I have a following data and I want to split the each row by delimiter into new rows.
Sample Data:
**Row No. | Data**
1 | abc,pqr,lmn,omr
2 | aaa,bbb,ccc,ddd
And the output should be:
**Row No. | Data**
1 | abc
2 | pqr
3 | lmn
4 | omr
5 | aaa
6 | bbb
6 | ccc
6 | ddd
I have a following code snippet but it only works for the first row.
SELECT * EXCEPT(c) REPLACE(c AS col)
FROM `project.dataset.table`,
UNNEST(SPLIT(col)) c;
CodePudding user response:
Use the following:
WITH myData AS (
select
id,
values
FROM
UNNEST([
STRUCT<id int, values string>(1, 'abc,pqr,lmn,omr'),
STRUCT<id int, values string>(2, 'aaa,bbb,ccc,ddd')
])
)
SELECT
id,
data
FROM myData,
UNNEST(SPLIT(values, ',')) AS data
ORDER BY id ASC
I start by just creating a sample temporary table with your test data.
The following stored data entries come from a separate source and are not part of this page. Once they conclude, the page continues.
Relaxed point defects in Ba3Ho2O6 (I4/mmm)

Each is one defect in a periodic cell, named by the atoms that it adds and removes. Nearby atoms may have rearranged, and its site needn't be the most stable one. Unless it was free, the lattice is the bulk crystal's, which may come from another functional.

Pb in place of one Ho atom (Ba15Ho9O30Pb, charge +1), loosely relaxed in r2SCAN:
55
Lattice="8.7069 -4.3534 0 -4.3534 -8.7069 0 -2.1767 -2.1767 -10.7203" pbc="T T T"
Ba -2.172 -10.885 -10.709
Ba 2.168 -10.894 -10.682
Ba -2.163 -6.546 -10.681
Ba 2.169 -6.526 -10.681
Ba -2.162 -2.172 -10.681
O 0.006 -10.89 -8.952
O 4.355 -10.888 -8.967
O -2.169 -8.71 -8.953
O 2.177 -8.708 -8.981
O 4.363 -6.529 -8.972
O -2.173 -4.357 -8.97
O 2.183 -13.067 -8.943
O -4.355 -10.885 -8.949
O 0.001 -6.533 -8.942
O 2.179 -4.36 -8.95
Ho 4.354 -8.708 -8.573
Ho 0.004 -13.063 -8.546
Ho -4.344 -8.709 -8.548
Ho 0.006 -8.713 -8.548
Ho 0.003 -4.355 -8.548
Ba -2.169 -10.888 -6.797
Ba 2.187 -10.883 -6.798
Ba -2.173 -6.533 -6.797
Ba 2.176 -6.533 -6.795
Ba 6.532 -6.529 -6.817
O -4.335 -8.707 -6.461
O 0.022 -8.714 -6.459
O 4.353 -8.693 -6.479
O -0.023 -4.351 -6.462
O 4.365 -4.369 -6.459
O 6.528 -6.54 -4.254
O -2.135 -10.92 -4.235
O 2.217 -10.845 -4.239
O -2.225 -6.565 -4.234
O 2.131 -6.485 -4.236
Ba -4.332 -8.691 -3.918
Ba 0.009 -8.717 -3.908
Ba 4.34 -8.741 -3.921
Ba 0.026 -4.373 -3.917
Ba 4.336 -4.337 -3.915
Ho 2.187 -10.869 -2.159
Ho -2.182 -6.548 -2.153
Ho 2.162 -6.525 -2.156
Pb 6.533 -6.532 -2.16
Ho 2.197 -2.188 -2.155
O 4.405 -6.531 -1.861
O 6.538 -4.403 -1.867
O -2.176 -4.308 -1.867
O -0.045 -2.184 -1.855
O 0.006 -10.9 -1.791
O -2.186 -8.712 -1.799
O 2.193 -8.708 -1.8
O -0.001 -6.52 -1.791
O 4.356 -10.888 -1.728
O 2.183 -4.357 -1.733

Pb in place of one Ho atom (Ba15Ho9O30Pb, charge -1), loosely relaxed in r2SCAN:
55
Lattice="8.7069 -4.3534 0 -4.3534 -8.7069 0 -2.1767 -2.1767 -10.7203" pbc="T T T"
Ba -2.209 -10.885 -10.696
O 2.18 -13.053 -9.15
O 0 -6.506 -9.061
O 4.336 -6.507 -9.07
O -2.177 -4.364 -9.089
O 2.172 -8.71 -8.954
O -4.375 -10.902 -8.948
O -2.212 -8.696 -8.851
O -0.005 -10.886 -8.766
O 4.339 -10.89 -8.831
Ho -0.01 -8.679 -8.61
Ho 4.374 -8.679 -8.628
O 2.181 -4.349 -8.562
Ho 0.049 -13.089 -8.517
Ho -4.41 -8.729 -8.531
Ho -0.037 -4.354 -8.526
Ba 2.177 -10.866 -6.794
Ba -2.155 -10.848 -6.848
Ba 2.176 -6.604 -6.818
Ba -2.186 -6.504 -6.809
Ba 6.521 -6.567 -6.644
O 0.051 -8.525 -6.549
O 4.417 -8.544 -6.514
O 4.714 -4.483 -6.456
O -0.334 -4.385 -6.452
O -4.535 -8.831 -6.445
O -1.77 -10.879 -4.326
O 2.07 -10.52 -4.282
O -2.124 -6.719 -4.291
O 2.03 -6.628 -4.283
Ba -0.008 -8.683 -4.032
O 6.471 -6.621 -4.032
Ba 4.398 -8.577 -3.861
Ba 4.445 -4.465 -3.887
Ba -4.466 -8.81 -3.838
Ba -0.198 -4.319 -3.846
Ho 2.157 -10.767 -2.202
Ho -2.222 -6.65 -2.205
Ho 2.065 -6.523 -2.192
O 6.503 -4.222 -2.164
O 0.132 -2.205 -2.176
Ho 2.291 -2.217 -2.244
O 4.209 -6.511 -1.973
O -2.214 -4.505 -1.971
O 4.317 -10.898 -1.834
O 2.147 -4.364 -1.759
O -2.182 -8.792 -1.7
Pb 6.537 -6.524 -1.708
O 2.167 -8.645 -1.568
O -0.076 -6.561 -1.64
O 0.041 -10.889 -1.526
Ba 4.371 -8.698 -0.022
Ba -0.033 -4.356 -0.021
Ba 4.349 -4.385 -0.031
Ba 0 -0.013 -0.016

Pb in place of one Ho atom (Ba15Ho9O30Pb, atomic moments summing to 0.9 μB), loosely relaxed in r2SCAN:
55
Lattice="8.7069 -4.3534 0 -4.3534 -8.7069 0 -2.1767 -2.1767 -10.7203" pbc="T T T"
Ba -2.184 -10.891 -10.699
Ba 2.188 -10.883 -10.709
Ba -2.191 -6.53 -10.712
Ba 2.176 -6.536 -10.716
O 2.197 -13.061 -9.107
O 4.358 -6.515 -9.092
O -2.176 -4.36 -9.054
O -4.359 -10.895 -9.01
O 2.182 -8.712 -8.977
O 0.004 -6.513 -9.002
O -2.192 -8.7 -8.887
O 0.009 -10.894 -8.826
O 4.351 -10.887 -8.781
O 2.192 -4.357 -8.686
Ho 0.002 -8.691 -8.593
Ho 4.371 -8.678 -8.598
Ho 0.051 -13.092 -8.529
Ho -4.38 -8.732 -8.523
Ho -0.016 -4.343 -8.545
Ba -2.164 -10.863 -6.847
Ba 2.164 -10.857 -6.821
Ba 2.188 -6.581 -6.817
Ba -2.142 -6.498 -6.831
Ba 6.534 -6.559 -6.689
O 0.043 -8.592 -6.519
O 4.362 -8.518 -6.495
O 4.643 -4.483 -6.454
O -0.232 -4.346 -6.463
O -4.44 -8.897 -6.434
O -1.87 -10.94 -4.297
O 2.074 -10.618 -4.277
O -2.118 -6.552 -4.275
O 2.045 -6.547 -4.263
O 6.491 -6.667 -4.098
Ba 0.013 -8.701 -3.988
Ba -4.387 -8.76 -3.851
Ba 4.395 -8.645 -3.892
Ba -0.105 -4.364 -3.89
Ba 4.396 -4.403 -3.908
Ho 2.17 -10.798 -2.194
Ho -2.19 -6.601 -2.187
Ho 2.106 -6.521 -2.172
Ho 2.271 -2.217 -2.211
O 6.529 -4.286 -2.09
O 0.083 -2.193 -2.048
O 4.34 -10.895 -1.852
O 4.282 -6.52 -1.917
Pb 6.534 -6.534 -1.924
O -2.175 -8.756 -1.813
O -2.186 -4.442 -1.817
O -0.033 -6.547 -1.678
O 2.163 -4.366 -1.729
O 0.034 -10.892 -1.597
O 2.19 -8.67 -1.646
Ba 0.017 -0.013 -0.004

Pb in place of one Ho atom (Ba15Ho9O30Pb, charge +1), relaxed in HSE06:
55
Lattice="8.7069 -4.3534 0 -4.3534 -8.7069 0 -2.1767 -2.1767 -10.7203" pbc="T T T"
Ba -2.174 -10.886 -10.698
Ba 2.17 -10.896 -10.67
Ba -2.163 -6.542 -10.669
Ba 2.169 -6.523 -10.67
Ba -2.162 -2.171 -10.675
O 4.353 -10.889 -8.957
O 2.178 -8.708 -8.979
O 4.362 -6.528 -8.974
O -2.172 -4.355 -8.971
O 2.183 -13.071 -8.934
O -4.354 -10.885 -8.945
O 0.007 -10.89 -8.944
O -2.168 -8.705 -8.945
O 0.004 -6.533 -8.932
O 2.177 -4.361 -8.937
Ho 4.355 -8.707 -8.571
Ho 0.003 -13.064 -8.536
Ho -4.345 -8.71 -8.539
Ho 0.008 -8.712 -8.539
Ho 0 -4.354 -8.538
Ba -2.172 -10.887 -6.806
Ba 2.189 -10.886 -6.799
Ba -2.173 -6.529 -6.799
Ba 2.178 -6.536 -6.797
Ba 6.53 -6.532 -6.82
O -4.337 -8.708 -6.459
O 0.03 -8.715 -6.457
O 4.353 -8.689 -6.484
O 4.369 -4.377 -6.456
O -0.034 -4.349 -6.458
O 6.532 -6.54 -4.271
O -2.139 -10.927 -4.243
O 2.231 -10.851 -4.24
O -2.228 -6.561 -4.237
O 2.128 -6.48 -4.238
Ba -4.33 -8.688 -3.919
Ba 0.009 -8.713 -3.908
Ba 4.344 -8.735 -3.929
Ba 0.02 -4.371 -3.919
Ba 4.337 -4.343 -3.916
Ho 2.19 -10.872 -2.169
Ho -2.182 -6.548 -2.165
Ho 2.161 -6.524 -2.167
Pb 6.533 -6.535 -2.195
Ho 2.196 -2.189 -2.171
O 4.418 -6.53 -1.862
O 6.538 -4.42 -1.868
O -2.179 -4.296 -1.863
O -0.059 -2.183 -1.859
O 0.009 -10.899 -1.8
O -2.186 -8.714 -1.804
O 2.192 -8.707 -1.805
O -0.003 -6.519 -1.792
O 4.357 -10.885 -1.726
O 2.181 -4.356 -1.732

Pb in place of one Ho atom (Ba15Ho9O30Pb, atomic moments summing to 0.9 μB), relaxed in HSE06:
55
Lattice="8.7069 -4.3534 0 -4.3534 -8.7069 0 -2.1767 -2.1767 -10.7203" pbc="T T T"
Ba -2.182 -10.885 -10.708
Ba 2.186 -10.885 -10.709
Ba -2.186 -6.533 -10.711
Ba 2.177 -6.539 -10.712
Ba -2.163 -2.187 -10.719
O 2.198 -13.06 -9.098
O 4.355 -6.514 -9.087
O -4.352 -10.896 -9.009
O 2.18 -8.711 -8.969
O 0.008 -6.514 -8.994
O -2.176 -4.363 -9.05
O -2.191 -8.7 -8.885
O 0.01 -10.893 -8.824
O 4.349 -10.889 -8.784
O 2.192 -4.356 -8.686
Ho 0.001 -8.691 -8.575
Ho 4.37 -8.679 -8.595
Ho 0.05 -13.092 -8.522
Ho -4.379 -8.733 -8.517
Ho -0.016 -4.344 -8.536
Ba -2.168 -10.864 -6.843
Ba 2.167 -10.86 -6.814
Ba 2.184 -6.582 -6.805
Ba -2.144 -6.502 -6.824
Ba 6.533 -6.557 -6.689
O 0.038 -8.595 -6.51
O 4.375 -8.521 -6.499
O 4.638 -4.491 -6.455
O -0.223 -4.335 -6.461
O -4.446 -8.888 -6.433
O -1.882 -10.937 -4.297
O 2.087 -10.618 -4.274
O -2.134 -6.553 -4.274
O 2.046 -6.545 -4.259
O 6.495 -6.664 -4.116
Ba 0.012 -8.703 -3.99
Ba 4.396 -8.643 -3.899
Ba -0.105 -4.362 -3.891
Ba 4.396 -4.405 -3.911
Ba -4.39 -8.765 -3.848
Ho 2.173 -10.801 -2.2
Ho -2.192 -6.599 -2.194
Ho 2.109 -6.521 -2.178
Ho 2.269 -2.215 -2.22
O 6.527 -4.292 -2.087
Pb 6.534 -6.536 -1.972
O 0.078 -2.193 -2.043
O 4.29 -6.521 -1.916
O 4.34 -10.896 -1.845
O -2.176 -8.756 -1.817
O -2.185 -4.434 -1.821
O 2.189 -8.67 -1.652
O -0.035 -6.544 -1.688
O 2.167 -4.365 -1.733
O 0.036 -10.893 -1.606

Pb in place of one Ho atom (Ba15Ho9O30Pb, charge -1), relaxed in HSE06:
55
Lattice="8.7069 -4.3534 0 -4.3534 -8.7069 0 -2.1767 -2.1767 -10.7203" pbc="T T T"
Ba -2.206 -10.884 -10.711
O 2.183 -13.056 -9.138
O 0.004 -6.506 -9.059
O 4.334 -6.505 -9.068
O -2.178 -4.364 -9.082
O 2.171 -8.709 -8.954
O -4.369 -10.902 -8.943
O -2.211 -8.696 -8.855
O -0.004 -10.886 -8.77
O 4.338 -10.891 -8.828
Ho -0.009 -8.678 -8.598
Ho 4.371 -8.679 -8.628
O 2.181 -4.348 -8.57
Ho 0.051 -13.09 -8.507
Ho -4.407 -8.731 -8.52
Ho -0.038 -4.353 -8.516
Ba -2.153 -10.852 -6.855
Ba 2.176 -10.863 -6.798
Ba 2.17 -6.608 -6.819
Ba -2.185 -6.504 -6.807
Ba 6.518 -6.567 -6.642
O 0.04 -8.525 -6.543
O 4.422 -8.543 -6.519
O -4.527 -8.829 -6.439
O 4.704 -4.489 -6.449
O -0.327 -4.373 -6.447
O -1.775 -10.879 -4.328
O 2.079 -10.517 -4.286
O -2.131 -6.721 -4.291
O 2.024 -6.613 -4.284
Ba -0.006 -8.684 -4.037
O 6.474 -6.623 -4.041
Ba 4.408 -8.574 -3.858
Ba 4.449 -4.479 -3.873
Ba -4.471 -8.817 -3.825
Ba -0.204 -4.31 -3.836
Ho 2.292 -2.217 -2.252
Ho 2.159 -10.766 -2.213
Ho -2.223 -6.651 -2.212
Ho 2.065 -6.522 -2.199
O 6.502 -4.22 -2.161
O 0.135 -2.205 -2.167
O 4.205 -6.518 -1.966
O -2.215 -4.51 -1.959
O 4.317 -10.901 -1.831
Pb 6.532 -6.525 -1.751
O 2.149 -4.364 -1.764
O -2.183 -8.792 -1.7
O 2.166 -8.645 -1.579
O -0.078 -6.554 -1.649
O 0.044 -10.89 -1.536
Ba 4.366 -8.703 -0.021
Ba -0.028 -4.35 -0.019
Ba 4.351 -4.387 -0.035
Ba -0.002 -0.011 -0.009

O -0.761 13.999 17.794
O -4.051 17.543 17.82
Al -2.412 18.163 17.758
Al 0.92 1.678 17.937
O -6.209 12.288 17.925
O 6.009 12.286 17.927
Al 0.922 13.897 17.939
Al -1.49 21.409 17.851
Al 1.31 8.077 18.132
Al 1.327 20.288 18.133
Al -10.364 11.141 18.384
Al 1.85 11.146 18.387
O -3.561 12.675 18.447
O 8.659 12.667 18.446
Al 8.669 10.946 18.535
Al -3.541 10.955 18.542
Al -4.007 3.766 18.575
O -6.484 9.625 18.594
O 5.707 9.625 18.604
Al -4.005 15.989 18.573
Al -2.236 13.968 18.715
Al 9.981 13.962 18.715
O -5.496 15.002 18.737
O 6.72 14.995 18.742
O -1.781 10.673 18.802
O 10.428 10.658 18.807
O -0.241 8.46 18.904
O -8.79 11.461 18.904
O 3.423 11.475 18.905
O -0.223 20.671 18.91
Al 2.926 3.141 18.965
O 2.607 4.88 18.951
Al -7.114 11.228 18.983
Al 5.098 11.235 18.988
Al 2.929 15.354 18.972
O 2.615 17.093 18.953
O 2.43 7.358 19.291
O -4.657 7.697 19.32
O 7.555 7.706 19.314
O 2.437 19.57 19.298
O -6.684 17.343 19.436
O 5.536 17.341 19.44
O -2.196 5.878 19.491
O -2.192 18.108 19.5
O 1.588 2.134 19.596
O 1.586 14.35 19.599
O -3.014 3.03 19.86
Al -5.841 6.506 19.922
Al 6.378 6.508 19.911
O -11.436 11.532 19.873
O 0.783 11.537 19.877
O -3.015 15.252 19.86
O -4.182 10.22 19.959
O 8.03 10.221 19.958
O -7.992 14.862 20.082
O 4.226 14.862 20.091
Al -6.421 15.757 20.052
Al 5.798 15.754 20.058
Al -5.65 9.163 20.199
Al 6.563 9.162 20.197
Al -1.027 11.516 20.157
Al 11.188 11.511 20.156
O 0.23 6.189 20.334
O -6.952 7.829 20.344
O 5.263 7.825 20.347
O -1.605 13.157 20.308
O 10.613 13.153 20.307
O 0.235 18.404 20.339
Al 1.937 5.697 20.422
Al 1.943 17.914 20.422
O -0.677 3.398 20.479
Al -1.081 5.045 20.549
Al 3.556 7.916 20.541
O -0.678 15.616 20.478
Al 3.559 20.131 20.548
Al -0.588 7.829 20.561
Al -1.079 17.263 20.55
Al -0.584 20.043 20.567
Al -3.147 6.613 20.845
O -6.679 10.787 20.754
O 5.536 10.792 20.758
Al -3.144 18.833 20.856
Al 0.823 2.8 21.042
O -2.329 8.162 20.957
Al 0.821 15.017 21.043
O -2.326 20.382 20.963
O -9.245 9.422 21.231
O 2.972 9.424 21.229
O -4.75 6.081 21.263
O -4.749 18.297 21.255
Al -2.126 2.393 21.365
Al -3.296 9.737 21.434
Al 8.919 9.739 21.432
Al -10.684 12.162 21.408
Al 1.534 12.165 21.411
Al -2.128 14.613 21.365
O 3.092 6.514 21.493
O -1.618 10.54 21.523
O 10.598 10.54 21.525
O 3.097 18.726 21.497
O 1.706 4.235 21.573
O -8.929 12.31 21.608
O 3.289 12.312 21.614
Al -7.991 13.867 21.637
Al 4.226 13.869 21.646
O -5.525 15.803 21.58
O 6.694 15.804 21.585
O 1.706 16.45 21.573
O -6.294 13.307 21.655
O 5.922 13.31 21.661
O -2.098 5.532 21.883
O -4.867 8.812 21.934
O 7.348 8.812 21.933
Al -8.138 10.661 21.914
Al 4.079 10.662 21.919
O -2.095 17.749 21.886
O 0.294 8.288 21.956
O 0.297 20.503 21.962
O 0.827 1.402 22.102
O 0.826 13.62 22.105
Al -5.623 11.745 22.243
Al 6.593 11.746 22.242
O 8.267 11.17 22.349
O -3.453 13.895 22.348
O 8.766 13.894 22.349
O -3.949 11.169 22.35
Al 1.653 9.343 22.5
O 0.841 10.94 22.453
Al 1.657 21.56 22.507
O 0.841 23.156 22.453
Al -5.147 14.396 22.607
Al 7.073 14.397 22.612
Al -5.132 5.15 22.729
Al -5.133 17.366 22.722
O -1.232 2.973 22.923
O -8.383 14.923 22.929
O 3.833 14.926 22.937
O -1.233 15.191 22.923
O 5.279 5.171 22.995
Al 4.032 6.411 22.957
O 5.28 17.389 23.001
Al 4.032 18.627 22.965
O -7.389 7.918 23.149
Al -0.798 10.772 23.092
Al -0.797 22.986 23.092
O 4.825 7.918 23.153
O -6.864 10.938 23.159
O 5.355 10.939 23.163
Al 1.502 4.586 23.357
O 0.133 5.622 23.416
Al -5.683 8.158 23.383
Al 6.533 8.159 23.381
Al -3.242 12.421 23.445
Al 8.976 12.419 23.445
Al 1.499 16.8 23.355
O 0.132 17.838 23.421
O -3.753 4.348 23.527
O -1.37 12.435 23.501
O 10.848 12.434 23.503
O -3.756 16.565 23.523
Al -0.15 1.7 23.644
Al -1.774 4.975 23.595
O -9.207 10.401 23.593
O 3.012 10.405 23.592
Al -0.152 13.918 23.645
Al -1.772 17.191 23.596
Al 0.02 7.442 23.797
O 1.783 8.241 23.831
O -5.065 12.802 23.787
O 7.154 12.804 23.79
Al 0.023 19.659 23.803
O 1.79 20.451 23.833
Al -7.425 15.953 23.912
Al 4.792 15.955 23.919
O 2.848 5.579 24.04
O -4.987 6.627 23.977
O 2.843 17.791 24.041
O -4.988 18.844 23.969
O -0.723 9.384 24.17
O -5.873 15.074 24.182
O 6.345 15.077 24.186
O -0.717 21.598 24.171
O 1.074 3.141 24.268
O -1.737 6.743 24.294
O 1.071 15.358 24.269
O -1.738 18.96 24.295
Al -7.954 11.308 24.441
Al 4.265 11.314 24.442
O -5.646 9.091 24.962
O 6.571 9.089 24.962
O 8.932 11.346 24.952
O -3.286 11.351 24.954
Al -3.878 3.636 25.13
Al 2.66 9.187 25.058
O -7.73 12.896 25.054
O 4.492 12.901 25.055
Al -3.882 15.851 25.124
Al 2.664 21.396 25.063
O 0.617 0.907 25.238
O 0.613 13.127 25.239
O -2.143 4.153 25.337
Al -5.726 13.505 25.331
Al 6.492 13.508 25.333
O -2.145 16.368 25.334
O 4.499 4.513 25.544
Al -4.725 10.472 25.535
Al 7.491 10.472 25.535
O 4.5 16.741 25.551
Al 3.432 5.966 25.721
O 0.387 7.54 25.686
Al 3.41 18.176 25.724
O 0.396 19.758 25.692
Al -4.895 6.407 25.767
O 3.56 7.769 25.762
O -8.006 10.155 25.778
O 4.211 10.161 25.777
Al -4.909 18.62 25.758
O 3.572 19.975 25.764
Al 1.313 2.461 25.87
Al -0.233 9.283 25.891
O -4.041 14.234 25.901
O 8.177 14.234 25.903
Al 1.311 14.68 25.871
Al -0.232 21.495 25.894
Al -1.757 6.899 26.022
O 1.431 10.166 25.999
Al -1.777 19.113 26.021
O 1.434 22.379 26.002
O -4.961 4.631 26.166
Al -7.011 8.443 26.162
Al 5.198 8.447 26.154
O -5.766 11.737 26.22
O 6.452 11.737 26.221
O -4.965 16.846 26.162
O -0.836 10.928 26.425
Al -11.539 11.786 26.412
Al 0.675 11.79 26.413
O -0.833 23.142 26.426
O -6.375 6.874 26.536
O 5.812 6.861 26.508
O -3.46 7.098 26.494
Al 9.701 11.181 26.549
O -3.478 19.314 26.491
Al -2.518 11.185 26.551
Al -8.116 13.599 26.624
Al 4.104 13.602 26.625
O -6.579 14.457 26.701
O 5.638 14.464 26.704
O -9.457 14.578 26.733
O 2.76 14.579 26.731
Al -6.554 16.25 26.765
Al 5.665 16.258 26.769
Al -1.302 4.037 26.861
O -1.479 8.438 26.925
O -3.779 9.959 26.922
O 8.434 9.961 26.926
Al -1.304 16.253 26.858
O -1.491 20.652 26.913
O 0.198 3.139 27.024
O 0.199 15.361 27.026
O -0.809 17.937 27.049
O -0.795 5.718 27.05
O 2.321 5.676 27.068
Al -7.104 10.979 27.105
Al 5.114 10.979 27.105
O 2.307 17.892 27.077
Al 0.772 6.612 27.159
Al 0.757 18.829 27.168
Al -3.496 14.018 27.612
Al 8.722 14.014 27.613
Al -3.106 8.563 27.749
O -6.707 9.401 27.719
O 5.509 9.396 27.714
O -8.168 12.183 27.75
O 4.051 12.185 27.749
O -2.748 12.424 27.724
O 9.474 12.421 27.722
Al -3.111 20.779 27.749
O -2.134 2.884 27.921
O -2.134 15.102 27.921
O -11.258 12.573 27.999
O 0.957 12.577 28
H -3.048 5.031 28.107
H -3.058 17.248 28.117
O -7.201 16.477 28.396
O 5.011 16.478 28.399
O 0.96 7.575 28.551
O 0.937 19.784 28.566
In -0.264 2.05 28.801
O -4.675 13.893 28.849
O 7.541 13.881 28.848
In -0.261 14.278 28.808
O -4.191 7.736 28.93
O -4.197 19.95 28.928
O -2.185 9.722 28.973
O -2.187 21.931 28.974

The gist of what you're looking for is there at the end. You're on the right track using UNNEST
to break out the elements of the array out to separate rows, but you were missing the SPLIT
function to actually break apart the individual values in the string by their comma delimiters.
This query yields the following:
id | data |
---|---|
1 | abc |
1 | pqr |
1 | lmn |
1 | omr |
2 | aaa |
2 | bbb |
2 | ccc |
2 | ddd |
And for just a tweak on that - if you simply want a monotonically increasing number as the ID instead of it repeating as it does there (e.g. no need to link back to an ID), update your query to the following:
WITH myData AS (
select
id,
values
FROM
UNNEST([
STRUCT<id int, values string>(1, 'abc,pqr,lmn,omr'),
STRUCT<id int, values string>(2, 'aaa,bbb,ccc,ddd')
])
)
SELECT ROW_NUMBER() OVER() AS id,
data
FROM myData,
UNNEST(SPLIT(values, ',')) AS data
ORDER BY id ASC
Here I simply dropped use of the id
field in the SELECT expression and replaced with an incrementing row number that increments over all the records in the data set. This yields the following:
id | data |
---|---|
1 | abc |
2 | pqr |
3 | lmn |
4 | omr |
5 | aaa |
6 | bbb |
7 | ccc |
8 | ddd |